API A5 - Broken Function Level Authorization

BFLA

What is it?

Authorization is the process where requests to access a particular resource should be granted or denied. Authorization determines which functionality and data the logged in user (or Principal) may access.

Vertical access control mechanisms restrict access to sensitive functions based on user roles or privilege levels.

With vertical access controls, different types of users have access to different application functions.
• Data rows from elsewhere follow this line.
As1 Sb1 Se2 Te1 (Cm) / r2SCAN+rVV10 (remark: doubtful: it includes the strain energy of another functional's geometry) / SbAsTe3–SbAsSe3 mixing energy (C2/m endmembers as reference): -5.049 meV per atom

DFT-r2SCAN run on α-PbF₂ in Pnma, (010) facet, 5.8 Å slab finished: EA = 1.50 eV
PBE+D3(BJ) run on Al₃Si in P6₃/mmc finished: ΔHf = 0.10 eV per atom
DFT-PBEsol run on PtCu₃ in Pm-3m, (111) facet, 4.3 Å slab (remark: doubtful: it includes the strain energy of another functional's geometry) finished: surface energy = 1.77 J/m²
DFT-PBEsol run on MgAg₂La, (110) thin film, ~10 Å thick, indexed on the ordered crystal's axes, outermost La replaced by Y finished: density of states N(E) averaged over approximately EF ± 0.2 eV = 0.760 states/eV per atom
DFT-PBEsol run on ordered In₀.₅Sc₀.₅N in Cm, (010) facet, 8.9 Å slab finished: surface energy = 1.54 J/m²
DFT-PBE run on ordered Mg₀.₇₅Zn₀.₂₅O in Pmm2, neutral oxygen vacancy (V_O) (site 1 of 4), +0.75% biaxial strain in the (010) plane (hexagonal {0001}), 32-atom supercell finished: theoretical largest eigenvalue gap in the neighborhood of the Fermi level = 1.798 eV, theoretical occupied-unoccupied gap = 1.798 eV
DFT-PBE run on BiSbS₃, 2D sheet (remark: doubtful) finished: EA = 4.56 eV
DFT-r2SCAN run on Pt2Mo-type VNi₂ in Immm, (100) facet, 7.5 Å slab finished: electron work function = 4.41 eV
PBE+D3(BJ) run on SrSbSe₃ in R-3, 2D sheet, 1-layer-thick film finished: VBM depth below vacuum = 6.01 eV
r²SCAN+D4 run on ordered Cd₀.₅Hg₀.₅Se₀.₂₅Te₀.₇₅ in R3m, aluminum substitutional on mercury (Al_Hg) (next to 4 Te), substituted fraction x = 1/8 (remark: doubtful: it includes the strain energy of another functional's geometry) finished: substitutional energy = -0.39 eV
DFT-PBE run on WGeSi in C2/m finished: ΔHf = -0.12 eV per atom
PBE+D3(BJ) run on 1T-NbSe₂, 2D sheet, 2-layer-thick film finished: mean nearest-neighbor separation = 2.597 angstrom, distance between the outermost atomic planes = 9.521 angstrom, mean interlayer spacing ⟨d⟩ = 6.132 angstrom
PBE0 run on In6AlGaTe8 in Amm2 finished: theoretical electronic band gap = 1.29 eV
DFT-HSE06 run on ordered W₀.₅Mo₀.₅S₂ in C2/m, 2D sheet, 2-layer-thick film finished: theoretical minimum direct energy gap = 2.255 eV [experimental value: bulk W0.5Mo0.5S2 (alloy, P63/mmc): smallest direct gap = 1.85 eV (photoluminescence)]
revTPSS run on AlSb in F-43m, P substituting for Sb, 1 in 16 (remark: doubtful: it includes the strain energy of another functional's geometry) finished: substitutional energy = -0.67 eV
DFT-PBE run on Ti₂CN in R-3m, (10-10) facet, 3.5 Å slab finished: density of states N(E) averaged over approximately EF ± 0.2 eV = 0.370 states/eV per atom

For example, an administrator might be able to modify or delete any user's account, while an ordinary user has no access to these actions.
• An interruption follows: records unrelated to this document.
According to DFT-r2SCAN, NaLi2YSb2 [P-3m1] has a volume of 22.8 Å³ per atom.
According to DFT-PBEsol, AlBN2 [R3m] (at 1.5 GPa) has a volume of 8.1 Å³ per atom.
At the DFT (LDA) level, 1T-SiTe2 (-1.2% equibiaxial strain in (0001)) shows a volume of 25.4 Å³ per atom.
According to DFT-r2SCAN, Mg2Cu6B [Fm-3m] has a volume of 12.5 Å³ per atom.
At the vdW-DF3-opt2 level, Ag2CdSnTe4 [I-42m] shows a volume of 33.5 Å³ per atom.
According to PET-OMat-S (machine-learned potential), Sr2ZnCd3Sn2Si2 [C2] has a volume of 25.2 Å³ per atom.
At the PET-OMat-S (machine-learned potential) level, MgZnCdSe3 [P2_1] shows a volume of 26.7 Å³ per atom.
At the DFT-r2SCAN level, ScTiNi4Al2 [P4/mmm] shows a volume of 13.0 Å³ per atom.
According to HSEsol, Ga2AlNAs2 [Cm] has a volume of 18.4 Å³ per atom.
At the DFT-PBEsol level, MoPt2Zn [P4/mmm] shows a volume of 14.5 Å³ per atom.
According to MACE-MPA-0 (machine-learned potential), TiMoSb [I4mm] has a volume of 17.5 Å³ per atom.
At the DFT-HSE06 level, MgY2GeO6 [R-3] shows a volume of 10.9 Å³ per atom.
DFT results

compound & space group & method & result \\
\hline
BiPdCl$_{6}$ & C2/m & r2SCAN+rVV10 shifted to the HSE06 gap & refractive index at 589 nm at 34° to the c axis 1.10; n (E ∥ b, λ = 589 nm) 0.95; index of refraction at 589 nm along a principal axis tilted 13° from a 2.32 \\
EuCo$_{2}$Si$_{2}$ & I4/mmm & r²SCAN & enthalpy of formation -0.6 eV/atom \\
CsZnCrTe$_{3}$ & P2$_{1}$/m & r2SCAN+rVV10 & average spin moment per Cr atom including induced moments 3 Bohr magnetons \\
LaSc$_{4}$Si$_{4}$ & P2$_{1}$2$_{1}$2$_{1}$ & r²SCAN & magnetic moment on the lanthanum atom 0.07 Bohr magnetons \\
RbNaAuAs & P21/m & r2SCAN+rVV10 & m*$_{h}$,b 0.52 m_e; valence-band hole effective mass at an angle of 18° to c 1.9 m_e; hole effective mass at 18° from the normal to the bc plane 2.5 m_e \\
Ca2Rh2Sn & C2/c & r²SCAN & distance between nearest rhodium atoms 2.54 Å; shortest Rh–Sn bond length 2.64 Å; shortest Ca–Rh bond length 3.02 Å \\
SrSc2In3 & P4/mmm & r²SCAN & mean atoms-in-molecules (AIM) charge on Sr 1.24 e; mean atoms-in-molecules (AIM) charge on Sc 1.36 e; mean atoms-in-molecules (AIM) charge on In -1.32 e \\
Ta$_{6}$NbGa & Pm$\bar{3}$ & r²SCAN & enthalpy of formation -0.1 eV/atom \\
Nb3W4Cr & P4/mmm & r²SCAN & elastic stiffness constant C$_{11}$ 420 GPa; elastic stiffness constant C$_{12}$ 171 GPa; elastic stiffness constant C$_{13}$ 170 GPa; elastic stiffness constant C$_{33}$ 423 GPa; elastic stiffness constant C$_{44}$ 76.7 GPa; elastic stiffness constant C$_{66}$ 77.4 GPa \\
Ag$_{3}$Au$_{6}$Ga & P2$_{1}$/m & r²SCAN & enthalpy of formation -0.1 eV/atom \\
PbZnCoF$_{6}$ & P$\bar{3}$1c & r2SCAN+U & density of states effective mass for electrons 3.4 m_e; N$_{C}$ (300 K) 1.6e+20 cm⁻³; energy difference from the first conduction band to the next with the same spin 0.00 eV; ΔE from CBM to opposite-spin CBM 0.21 eV; hole effective mass 4.5 m_e; density of states effective mass of holes 3.8 m_e \\
Cs3Rb2BaBr6 & C2/m & r2SCAN+rVV10 & volume per atom 43 Å³ per atom \\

Broken Function Level Authorization (BFLA) occurs when these controls are not properly enforced at the API layer.

This includes:

  • Privilege escalation (user gaining higher-level permissions)
  • Role bypass (accessing functions without required role/scope)
  • Vertical access abuse (user accessing admin-level operations)
  • Horizontal access abuse (same-level users invoking restricted actions on peer resources)
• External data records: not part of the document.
{"formula": "GeBiSbSe4", "sg": "I-4m2", "xc": "PBEsol", "ρ [g/cm³]": 6.568, "mean NN distance [angstrom]": 2.807, "cell length a [angstrom]": 5.708, "c [angstrom]": 11.16, "mean distance between the Se site and its first-shell neighbors [angstrom]": 2.847}
{"formula": "CsCl-type rubidium bromide", "xc": "PBE", "ρ [g/cm³]": 3.712, "mean NN distance [angstrom]": 3.635, "cell length a [angstrom]": 4.198, "⟨dNN⟩ (Rb site, 8-fold coordination) [angstrom]": 3.635, "observed": "RbBr (cubic, Fm-3m): density = 3.35 g/cm³ (298 K)"}
{"formula": "Zr4LiAlC2", "sg": "P-6m2", "xc": "PBE", "ρ [g/cm³]": 4.811, "mean NN distance [angstrom]": 2.512, "cell length a [angstrom]": 3.310, "c [angstrom]": 15.39, "⟨dNN⟩ (Li site, 12-fold coordination) [angstrom]": 3.342}
{"formula": "rocksalt titanium carbide", "sg": "Fm-3m", "xc": "PBEsol", "ρ [g/cm³]": 5.009, "mean NN distance [angstrom]": 2.149, "cell length a [angstrom]": 4.298, "⟨dNN⟩ (C site, 2-fold coordination) [angstrom]": 2.149, "observed": "density = 4.938 g/cm³ (NaCl type, X-ray density), a = 4.33 Å"}
{"formula": "Sn2PbSi", "sg": "R3m", "xc": "PBE", "ρ [g/cm³]": 5.847, "mean NN distance [angstrom]": 2.754, "cell length a [angstrom]": 4.529, "c [angstrom]": 22.67, "⟨dNN⟩ (Pb site, 4-fold coordination) [angstrom]": 2.830}
{"formula": "ErNbInC", "sg": "P63mc", "xc": "PBE", "ρ [g/cm³]": 8.684, "mean NN distance [angstrom]": 2.482, "cell length a [angstrom]": 3.321, "c [angstrom]": 15.50, "⟨dNN⟩ (Er site, 3-fold coordination) [angstrom]": 2.434}
{"formula": "HfSi3O8", "sg": "P-4m2", "xc": "r2SCAN", "ρ [g/cm³]": 2.747, "mean NN distance [angstrom]": 1.636, "cell length a [angstrom]": 5.455, "c [angstrom]": 7.938, "⟨dNN⟩ (Hf site, 4-fold coordination) [angstrom]": 1.915}
{"formula": "Sr2HfSnO6", "sg": "I4/m", "xc": "r2SCAN", "ρ [g/cm³]": 7.018, "mean NN distance [angstrom]": 2.171, "cell length a [angstrom]": 5.717, "c [angstrom]": 8.230, "⟨dNN⟩ (Hf site, 6-fold coordination) [angstrom]": 2.060}
{"formula": "cubic perovskite SrNbO3", "sg": "Pm-3m", "xc": "PBEsol", "remark": "doubtful", "ρ [g/cm³]": 5.848}
{"formula": "AgSe", "sg": "Pnma", "xc": "PBE", "ρ [g/cm³]": 6.653, "mean NN distance [angstrom]": 2.577, "cell length a [angstrom]": 19.92, "unit cell dimension b [angstrom]": 8.174, "c [angstrom]": 4.582, "mean distance between the Se site and its first-shell neighbors [angstrom]": 2.788}
{"formula": "rock-salt HfN", "sg": "Fm-3m", "xc": "PBEsol", "ρ [g/cm³]": 14.06, "mean NN distance [angstrom]": 2.248, "cell length a [angstrom]": 4.497, "⟨dNN⟩ (Hf site, 6-fold coordination) [angstrom]": 2.248, "observed": "density = 13.84 g/cm³ (fcc, theoretical density), a = 4.51 Å (cubic, combustion-synthesized powder)"}
{"formula": "Mn3GaP", "sg": "Pm-3m", "xc": "PBE", "remark": "not the ground state", "ρ [g/cm³]": 5.230, "mean NN distance [angstrom]": 2.374, "cell length a [angstrom]": 4.385, "⟨dNN⟩ (P site, 6-fold coordination) [angstrom]": 2.192}
{"formula": "BaFe2HfO6", "sg": "P4/mmm", "xc": "PBE", "ρ [g/cm³]": 7.821, "mean NN distance [angstrom]": 2.041, "cell length a [angstrom]": 3.823, "c [angstrom]": 7.604, "⟨dNN⟩ (Fe site, 6-fold coordination) [angstrom]": 1.924}
{"formula": "HfGe3O8", "sg": "P2", "xc": "PBEsol", "ρ [g/cm³]": 7.328, "mean NN distance [angstrom]": 1.878, "cell length a [angstrom]": 4.546, "unit cell dimension b [angstrom]": 5.348, "c [angstrom]": 4.894, "lattice angle β of the conventional cell [deg]": 92.91}
{"formula": "wurtzite tin carbide", "case": "hexagonal wurtzite as starting point", "xc": "r2SCAN", "ρ [g/cm³]": 6.761, "mean NN distance [angstrom]": 2.182, "cell length a [angstrom]": 3.564, "c [angstrom]": 5.836, "min. NN distance for Sn [angstrom]": 2.182}
{"formula": "NbMoN2", "sg": "Pmma", "xc": "PBE", "ρ [g/cm³]": 8.604, "mean NN distance [angstrom]": 2.202}
{"formula": "simple cubic tin", "xc": "PBE", "ρ [g/cm³]": 6.689, "mean NN distance [angstrom]": 3.089, "cell length a [angstrom]": 3.089, "⟨dNN⟩ (Sn site, 3-fold coordination) [angstrom]": 3.089, "observed": "Sn (white tin, I41/amd): density = 7.3 g/cm³ (293 K)"}
{"formula": "Fe2CuNi5", "sg": "Pmmm", "xc": "PBE", "ρ [g/cm³]": 8.624, "mean NN distance [angstrom]": 2.495, "cell length a [angstrom]": 3.510, "unit cell dimension b [angstrom]": 3.579, "c [angstrom]": 7.185, "⟨dNN⟩ (Cu site, 12-fold coordination) [angstrom]": 2.531}
{"formula": "Ca2TiSnO6", "sg": "Pmm2", "xc": "PBE", "ρ [g/cm³]": 4.382, "mean NN distance [angstrom]": 2.026, "cell length a [angstrom]": 3.952, "unit cell dimension b [angstrom]": 7.864, "c [angstrom]": 4.180, "⟨dNN⟩ (Ca site, 12-fold coordination) [angstrom]": 2.857}
{"formula": "beta-quartz GeO2", "sg": "P6222", "xc": "r2SCAN", "ρ [g/cm³]": 3.546, "mean NN distance [angstrom]": 1.728, "cell length a [angstrom]": 5.369, "c [angstrom]": 5.889, "⟨dNN⟩ (Ge site, 4-fold coordination) [angstrom]": 1.728, "observed": "GeO2 (α, tetragonal, P42/mnm): density = 6.239 g/cm³ (293 K)"}
{"formula": "Ti3Pd3GeSi2", "sg": "P-62m", "xc": "LDA", "ρ [g/cm³]": 7.556, "mean NN distance [angstrom]": 2.483, "cell length a [angstrom]": 6.361, "c [angstrom]": 3.710, "⟨dNN⟩ (Pd site, 12-fold coordination) [angstrom]": 2.744}
{"formula": "ordered AlTe0.25Se0.5S0.25", "sg": "P3m1", "xc": "PBE+D3(BJ)", "ρ [g/cm³]": 3.525, "mean NN distance [angstrom]": 2.472, "cell length a [angstrom]": 3.771, "⟨dNN⟩ (Al site, 4-fold coordination) [angstrom]": 2.498}
{"formula": "GaB3N2As2", "sg": "Pmm2", "xc": "rev-vdW-DF2", "ρ [g/cm³]": 4.164, "mean NN distance [angstrom]": 1.639, "cell length a [angstrom]": 3.172, "unit cell dimension b [angstrom]": 6.385, "c [angstrom]": 5.514, "⟨dNN⟩ (Ga site, 2-fold coordination) [angstrom]": 1.811}
{"formula": "BiI (bismuth monoiodide)", "sg": "P63/mmc", "xc": "PBE+D3(BJ)", "ρ [g/cm³]": 6.103, "mean NN distance [angstrom]": 3.225, "cell length a [angstrom]": 5.720, "c [angstrom]": 6.450, "min. NN distance for Bi [angstrom]": 3.225}
{"formula": "PdRu3Ge4", "sg": "Pm", "xc": "PBEsol", "ρ [g/cm³]": 9.842, "mean NN distance [angstrom]": 2.474, "cell length a [angstrom]": 5.880, "unit cell dimension b [angstrom]": 3.097, "c [angstrom]": 6.486, "lattice angle β of the conventional cell [deg]": 90.47}
{"formula": "L12 Fe3Ga", "sg": "Pm-3m", "xc": "PBE", "ρ [g/cm³]": 8.062, "mean NN distance [angstrom]": 2.585, "cell length a [angstrom]": 3.656, "⟨dNN⟩ (Ga site, 12-fold coordination) [angstrom]": 2.585, "observed": "a = 3.679 Å (diffraction)"}
{"formula": "SrRu2As2", "sg": "I4/mmm", "xc": "PBEsol", "ρ [g/cm³]": 7.646, "mean NN distance [angstrom]": 2.594, "cell length a [angstrom]": 4.169, "c [angstrom]": 10.99, "⟨dNN⟩ (Sr site, 16-fold coordination) [angstrom]": 3.385, "observed": "a = 4.171, c = 11.184 Å (ThCr2Si2-type tetragonal, powder XRD)"}
{"formula": "In4AlBP6", "sg": "P3m1", "xc": "PBEsol", "ρ [g/cm³]": 4.258, "mean NN distance [angstrom]": 2.368, "cell length a [angstrom]": 3.945, "c [angstrom]": 19.76, "mean distance between the P site and its first-shell neighbors [angstrom]": 2.484}
{"formula": "CdHgSe2", "sg": "P-4m2", "xc": "PBEsol", "ρ [g/cm³]": 6.828, "mean NN distance [angstrom]": 2.644, "cell length a [angstrom]": 4.331, "c [angstrom]": 6.105, "⟨dNN⟩ (Se site, 4-fold coordination) [angstrom]": 2.649}
{"formula": "Na3As", "sg": "Fm-3m", "case": "-1.5% uniaxial strain along [110]", "xc": "PBEsol", "ρ [g/cm³]": 2.716, "mean NN distance [angstrom]": 3.048, "shortest center-to-vertex distance in the As coordination polyhedron [angstrom]": 3.047, "longest As–neighbour distance in the first coordination sphere [angstrom]": 3.068, "strain averaged over the two transverse directions [%]": 0.489, "observed": "unstrained Na3As (hexagonal, P63/mmc): density = 2.328 g/cm³"}
{"formula": "La2TiGaO6", "sg": "P4/mmm", "xc": "LDA", "ρ [g/cm³]": 7.104, "mean NN distance [angstrom]": 2.079, "cell length a [angstrom]": 3.854, "c [angstrom]": 7.731, "⟨dNN⟩ (Ga site, 6-fold coordination) [angstrom]": 1.923}
{"formula": "delta′-NbN", "sg": "P63/mmc", "xc": "PBEsol", "ρ [g/cm³]": 8.403, "mean NN distance [angstrom]": 2.215, "cell length a [angstrom]": 2.900, "c [angstrom]": 5.802, "⟨dNN⟩ (Nb site, 6-fold coordination) [angstrom]": 2.215, "observed": "a = 2.968, c = 5.535 Å (δ (NbN II), hexagonal, X-ray powder diffraction); NbN (hexagonal): density = 8.43 g/cm³"}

What are specific examples?

  • Non-admin users accessing admin-only endpoints (e.g., /admin/deleteUser)
  • Missing role or scope validation on sensitive operations
  • Backend APIs trusting client-side role enforcement
  • Hidden or undocumented endpoints accessible without proper authorization
  • Functionality exposed via alternate routes (e.g., mobile/private APIs)
  • Misconfigured OIDC scopes allowing broader access than intended

Test case FAQs

When is this test case applicable?

  • API endpoints requiring authentication
  • Endpoints protected by roles or OIDC scopes
  • Sensitive operations (admin actions, configuration changes, data modification)

How does it work?

Prerequisites

  • Roles or scopes defined via OpenAPI spec or environment configuration
  • Authentication credentials for users across different roles/scopes
  • Optional fixtures for valid resource context (improves accuracy)

Test sequence (roles)

  1. Validate access using an allowed role (baseline check)
  2. Attempt access using disallowed roles
  3. If any unauthorized role succeeds → BFLA detected

Test sequence (scopes)

  • Scope-based validation follows the same pattern (planned/partial support)

Success/Failure indications

  • Expected failures: 403 Forbidden, 401 Unauthorized
  • Some APIs may return 404 Not Found to mask authorization failures

Accurate detection improves when:

  • Valid resource fixtures are provided
  • Role-resource relationships are clearly defined

What is the solution?

  • Enforce deny-by-default access control
  • Validate roles and scopes server-side on every request
  • Do not rely on client-side enforcement
  • Centralize authorization logic (middleware/policy engine)
  • Regularly audit role-permission mappings
  • Restrict and monitor access to sensitive/admin endpoints

References

OWASP API TOP-10 A5
Vertical Authorization Abuse

Was this page helpful?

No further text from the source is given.